Daughters of the Vicar A long story in which we are introduced to the two daughters of the down-at-heel vicar of Aldecross, Miss Mary and Miss Louisa: Miss Mary out of financial necessity marries a dwarfish vicar but Louisa rebels and marries a fine handsome miner.
A Fragment of Stained Glass An odd short one in which the narrator visits a friend who’s an antiquary who’s written a fragment purporting to describe a man and woman in medieval England who flee their homes and stumble into an isolated monastery.
The Shades of Spring Syson returns to the countryside of his birth stumbling into the new gamekeeper who, it turns out, is now dating his old sweetheart Hilda Millership; after the male confrontation he talks to Hilda who tells him she was married ie had sex, the same day he was.
Second Best Two sisters out in the country, Anne and Francis, discussing boys: Anne lets slip that Jimmy who Frances has admired for years, is engaged to a servant girl; walking back to the village they encounter Tom the farm worker and Francis reflects she’ll have to settle for him, second best.
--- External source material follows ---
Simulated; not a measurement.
{"formula": "Cu2MnSnS4", "space_group": "I-42m", "property": "infrared spectrum", "method": {"name": "r²SCAN, from the harmonic vibrations at Γ and the Born charges, with those charges from Berry phases, and with the electronic permittivity in PBEsol+U (U = 3.9 eV on Mn)", "program": "dft", "known_error": "In our tests of r²SCAN on 200 measured infrared and Raman lines of 41 crystals, half of the frequencies were within 1.6% and nine in ten within 7%, soft ones worst, but no intensity was compared with a measurement; none of those tests was on a magnet."}, "notes": ["By symmetry, the optical modes are 2A1 + 2B1, seen in Raman spectra alone; 4B2 + 6E, seen in both Raman and infrared spectra; and A2, seen in neither.", "Only a few kinds of bond are examined in naming a mode's motion, so it may also stretch others.", "The magnetic order has less symmetry than the atoms, and the modes are averaged over its domains, so any splitting that it causes is left out.", "The lines are at their harmonic, transverse frequencies. Stability away from Γ wasn't calculated. Intensities are areas, averaged over directions and for a mole of the formula as it's written. A relative one has the largest as 100, and is null where symmetry forbids the line. Brackets give the direction of the field that is absorbed. Only the main shares of the kinetic energy are given.", "The values leave out spin–orbit coupling.", "The remaining notes are on the crystal's structure and ground state.", "r²SCAN can choose the wrong magnetic order, or give one to a crystal that really has none."], "caution": "Some of these results are doubtful; see the notes after them.", "structure": {"cell": {"a": 5.485, "c": 10.806}, "sites": [["Cu", "4d", 0, 0.5, 0.25], ["Mn", "2a", 0, 0, 0], ["Sn", "2b", 0, 0, 0.5], ["S", "8i", 0.2482, 0.2482, 0.1349]], "relaxed_in": "r²SCAN", "starting_structure": "a calculated one from the Materials Project"}, "values": {"infrared_active_lines": 10, "strongest_line_cm-1": null}, "ground_state": {"method": "r²SCAN", "program": "dft", "energy_above_hull_meV_per_atom": 8, "magnetic_order": "antiferromagnetic"}, "notes_on_the_results": {"notes": ["HSE06 gave no electronic permittivity. The response to a field didn't converge with the k-points of our usual mesh, and no finer one was run. So PBEsol stood in for HSE06, with a U of 3.9 eV on Mn. In our tests PBEsol+U's value was 8 to 34% above HSE06's in seven magnets, and 81% in one with a narrow gap, so it doesn't compare well with another crystal's in HSE06. In PBEsol+U the least direct gap is only 0.24 eV, under our limit of 0.3 eV, below which the response to a field may not be converged. The response to a field didn't converge with the k-points. The DFT code puts the error of ε∞ at 0.85. So the spectrum's numbers are only as calculated, and none but the number of lines counts as a value.", "The second strongest line, at 330 cm⁻¹, is 99% as strong as the strongest, so a small error could make them change places.", "The Born charges, as means over directions and each element's atoms, are 0.77 for Cu, 1.99 for Mn, 3.19 for Sn and −1.68 for S. A line's dipole needn't follow from the mean Born charges, since their principal values run from −2.46 to −1.05 for S.", "The remaining notes are on the crystal's structure and ground state.", "Without a U, the gap in r²SCAN of a compound with moments on an open d shell can be several times too narrow."]}, "run_times": {"this_property": ["r²SCAN finite-difference Γ-point phonons with their ground state (16 atoms, 120 k-points, spin-polarised): 27 min on 16 vCPUs (AMD EPYC).", "r²SCAN single point with Berry-phase polarisation, 25 runs (16 atoms, 7×7×7 k-mesh, spin-polarised): 4.5 to 8.6 min each on 16 vCPUs (AMD EPYC), summing to 3.0 h.", "HSE06 single point (16 atoms, 30 k-points, spin-polarised): 55 s on 16 vCPUs (AMD EPYC).", "HSE06 DFPT permittivity and Born charges with their ground state (16 atoms, 30 k-points, spin-polarised): 30 min on 32 vCPUs (AMD EPYC).", "PBEsol+U single point, 4 runs (16 atoms, spin-polarised): from 9 s (30 k-points) to 12 s (25 k-points, light settings) on 4 vCPUs (AMD EPYC), summing to 42 s.", "PBEsol+U single point (16 atoms, 120 k-points, spin-polarised): 11 s on 16 vCPUs (AMD EPYC).", "PBEsol+U search for the lowest filling of the orbitals, 2 runs (16 atoms, 15 k-points, spin-polarised, light settings): 11 to 17 s each on 4 vCPUs (AMD EPYC).", "PBEsol+U single point with band energies, 4 runs (16 atoms, 120 k-points, spin-polarised): from 10 s (bands at 1 k-point) to 46 s (bands at 141 k-points) on 16 vCPUs (AMD EPYC), summing to 83 s.", "PBEsol+U DFPT permittivity and Born charges with their ground state, 2 runs (16 atoms, spin-polarised): 20 min (120 k-points, 672-point k-mesh for the field's response in a reduced basis) and 2.1 h (480 k-points) on 32 vCPUs (Intel Xeon).", "Together these used 149 vCPU-hours."]}}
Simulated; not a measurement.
{"material": "P-3m1 Ti₂O(0001) on P-3m1 HfS₂(0001)", "family": "metals on semiconductors and insulators", "design": {"substrate": "HfS2", "film": "Ti2O", "fit": 1}, "method": "One abrupt interface between two stoichiometric slabs in vacuum, at 0 K, with the film strained to the substrate. Each crystal was relaxed beforehand in r²SCAN+rVV10 in VASP. The learned potential PET-MAD ranked its faces and endings, and with D3 chose the arrangement, and but for a ferromagnet set the film's thinning and inner displacements and each slab's far face, which DFT holds as they are. r²SCAN+rVV10 in our DFT code (PAW, 480 eV, dipole correction) relaxed up to 6 Å on each side of the interface, and the same atoms of each slab alone, for up to three pairs of endings. The values are those of the pair with the highest work of separation less what its two cuts cost in the potential. Band edges are those of the unstrained bulk crystals in HSE06, plus any spin–orbit shift from r²SCAN in VASP, lined up by the atoms' potentials in each slab's middle, and followed to the interface along any field there.", "check_against_measurements": {"summary": "The barriers were compared with published measurements on 249 pairs, whatever face was measured and with a pair's two barriers related by its measured gap, and were 0.45 eV off for electrons and 0.53 for holes (root mean square), with the largest misses on wide gaps. Their differences between two substrates under one metal beat predicting none, though for electrons only narrowly without the gaps of over 5 eV, but those between two metals on one substrate didn't: they were 0.44 eV off against 0.38, though 70% of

The Shadow in the Rose Garden A married couple holiday in the west country. He discovers that she has slipped out to meet an old lover. But the lover has gone mad.
Goose Fair A bourgeois young woman, Lois, awaits her man, Jack a collier, but there is tension, a rumour the hands will set fire to the factory and, indeed the factory is fired, and jack comes home late with other louts. but they have been drunkenly tormenting a goose girl at the fair.
The White Stocking A married couple, he realises she has been receiving gifts from her old employer at the factory, Sam Adams, who once danced with her all night at a ball where he husband sat impotent with rage. She goads him in his jealousy to hit her in the face.
A Sick Collier A short sliver of prose, a woman marries beneath her, a decent miner. One day he is brought home having ruptured himself, moaning with pain and goes out of his mind with pain threatening to kill her.
The Christening A scrawny vicar is called to perform a christening of an illegitimate baby in the cramped house of an ill old miner whose daughter shamed them all. In the middle her brother, a miner, returns and undermines the ceremony.
Odour of Chrysanthemums A miner’s wife waits at home for her husband to return from work, complaining to her children and to neighbours; then news comes that he has died in a freak accident in the mine and she and his mother have to strip, wash and dress the corpse in a room smelling of the chrysanthemums she picked earlier that day.